Staff shortages plague Bay Area school kitchens as demand for meals goes up

On a sunny Tuesday afternoon at Miller Middle School in San Jose, kids were rushing in and out of the cafeteria giddy with excitement. The lunch menu was popular on this day. There was a chipotle chicken salad, fresh strawberries, and best of all, hot slices of pizza.

Seven-hundred students stopped by to pick up lunch, now free to every one under a two-year-old state law. That was more than 60% of the student body — a busy day for the school’s food staff as student after student wound through the line.

At least that day, no one from the kitchen crew had called in sick or had to stay home with an ill child. No one was injured or had jury duty.

When that happens, it’s all hands on deck.

“When a person is out, a lot of times we don’t have a sub because there’s so little,” said Tamra Rodriguez, the kitchen supervisor at Miller Middle School, which is part of the Cupertino Unified district. “A lot of times that means everybody else has to soak up a little bit more work, and it’s hard. It’s a long day.”

RELATED: This Bay Area county relies on Head Start to prepare kids for school — but can only fund a fraction of the demand

Cupertino Unified, San Francisco Unified, Fremont Unified, San Ramon Valley Unified and several other Bay Area school districts are struggling to recruit and retain food workers at their on-campus kitchens.

During the 2022–23 school year, a statewide survey of 190 school nutrition departments found 12% of food staff positions in California schools were vacant, a rate three times greater than open teaching positions across the country.

This type of work is more in demand than ever before in California. In 2022, the state became the first in the nation to provide free breakfast and lunch to all school children regardless of income. In the two years since, school meal participation has increased on average by more than 3%. That number is even higher in schools where fewer students were previously eligible for free meals.

At Cupertino Unified, the staffing shortage at the beginning of the school year was dire. The district had seven open positions out of a staff of 61 people, and had already seen a 45% boost in the number of lunches served per day after the introduction of universal meals.

Nicole Meschi, the district’s senior director of nutrition services, was filling in at school sites up to four times a week and frequently calling on employees to pull longer shifts.

“It’s a physically demanding job…asking them to work extra every single day for days and weeks on end is tiresome,” she said. “You risk burnout and not being able to even have them come in and cover their own shift.”

The annual turnover rate for school kitchen employees in the Bay Area sits at 12%, and is even higher for part-time positions. Low wages and inadequate hours are the greatest contributors to staff shortages, according to the study conducted by the California School Nutrition Association and Chef Ann Foundation in partnership with Food Insight Group.

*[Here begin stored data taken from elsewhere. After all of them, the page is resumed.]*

Computed properties of CsSn2F5 (I4/mmm)

CsSn2F5 was modelled from CsPb2F5 (I4/mmm) by replacing Pb by Sn.

Method
The geometry is from r2SCAN (our DFT code, 500 eV cutoff) under symmetry constraints. Single-point runs followed with the hybrid HSE06 (VASP). Values from PBEsol (our DFT code) follow a separate relaxation.

Computing times, on virtual CPUs of a shared AMD EPYC server
Method | k-points | One run
r2SCAN (our DFT code) | 6×6×6 | 36 s on 1 CPU
PBEsol (our DFT code) | 6×6×6 | 26 s on 1 CPU
r2SCAN+rVV10+SOC (our DFT code) | 6×6×6 | 50 s on 1 CPU
HISS (our DFT code) | 3×3×3 | 32 s on 1 CPU
HSE06 (VASP) | 3×3×3 | not given
HSE06+BSE (VASP) | 5×5×5 | not given
One run is the wall time to compute the 8-atom cell from scratch, at fixed geometry with those k-points, plus any analysis of its bands, orbitals and charges, which differs between methods. The time of a method with +BSE in its name includes its semilocal bands and screening, but not the run whose gap it borrows.

A machine-learned potential finds that this structure, once disturbed, distorts and gains at least 18 meV per atom.

Structure
The crystal is tetragonal (I4/mmm). Its primitive cell in extended XYZ format, in Å:
8
Lattice="-4.5641 0 0 0 0 -4.5641 2.2821 -7.2161 2.2821" pbc="T T T"
F -2.282 0 -2.282
F -2.282 -5.349 0
F 0 -1.867 -2.282
F 0 -5.349 -2.282
F -2.282 -1.867 0
Cs 0 0 0
Sn -2.282 -2.267 -2.282
Sn 0 -4.949 0

Sn has 5 F at 2.27 to 2.32 Å.

Stability
At 0 K, r2SCAN finds it unstable, with imaginary vibration at the zone centre (down to 167i cm⁻¹), though local-orbital WC in the program SIESTA finds no imaginary vibration at the zone centre.

Properties
Property | r2SCAN | HSE06 | PBEsol
Band gap (eV) | 3.49 | 4.02 | 2.94
Formation energy (eV/atom) | −2.532 | n/a | −2.384
Volume per atom (Å³) | 18.79 | n/a | 18.69
Harmonic-mean electron mass (m_e) | n/a | n/a | 0.411
Harmonic-mean hole mass (m_e) | 0.99 | n/a | 0.91
Mean electronic permittivity | 3.42 | n/a | 3.70

In r2SCAN the gap is direct; the valence edge is mainly Sn s, F p and Sn p; the conduction edge is mainly Sn p. SOGGA11 in the program VASP has no result, as it relaxes the parent to another structure. Excitons were added by the Bethe-Salpeter equation (HSE06+BSE, in VASP), on PBEsol bands moved rigidly to the gap of HSE06. The equation's k-mesh and limited bands can put its refractive index 5% off, or 10% near the absorption edge. HSE06's gap is often 1 to 3 eV too narrow in a wide-gap crystal, and about 1 eV in a thin film, which puts the excitons too low by as much, and an index up to 15% too high. In HSE06+BSE, the mean refractive index at 589 nm is 2.21.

Entry level wages for local school food workers range from $18 to $26, generally with some benefits if they work 6 hours or more per day. But the lower end of that wage spectrum may soon not be enough to keep employees. Beginning in April, California’s minimum wage for fast-food workers will increase to $20 per hour.

“To make these jobs competitive…the profession has to change that perception of what it means to be a school food professional, and also tie that wage to it by increasing the monetary value of the time of those individuals doing the job,” said Emily Gallivan, the senior director of California workforce programs at the Chef Ann Foundation, a nonprofit striving to promote scratch-cooking in schools instead of using prepared foods.

Staff shortages in school kitchens lead to more last-minute menu revisions, longer lines and pre-packaged meals for kids.

At San Ramon Valley Unified, kitchen crews aspire to provide more meals made from scratch, such as turkey chili with cornbread, spaghetti and meatballs and macaroni and cheese. But this summer, the district had 50 open kitchen positions to fill. They’re now down to 19 vacancies, but the challenge of hiring and keeping employees continues. And the quality of the food can take a hit.

“You have to adjust the menu. With less staff, you have to serve more of what are called heat-and-serve items that require less labor,” said Zetta Reicker, the district’s director of child nutrition.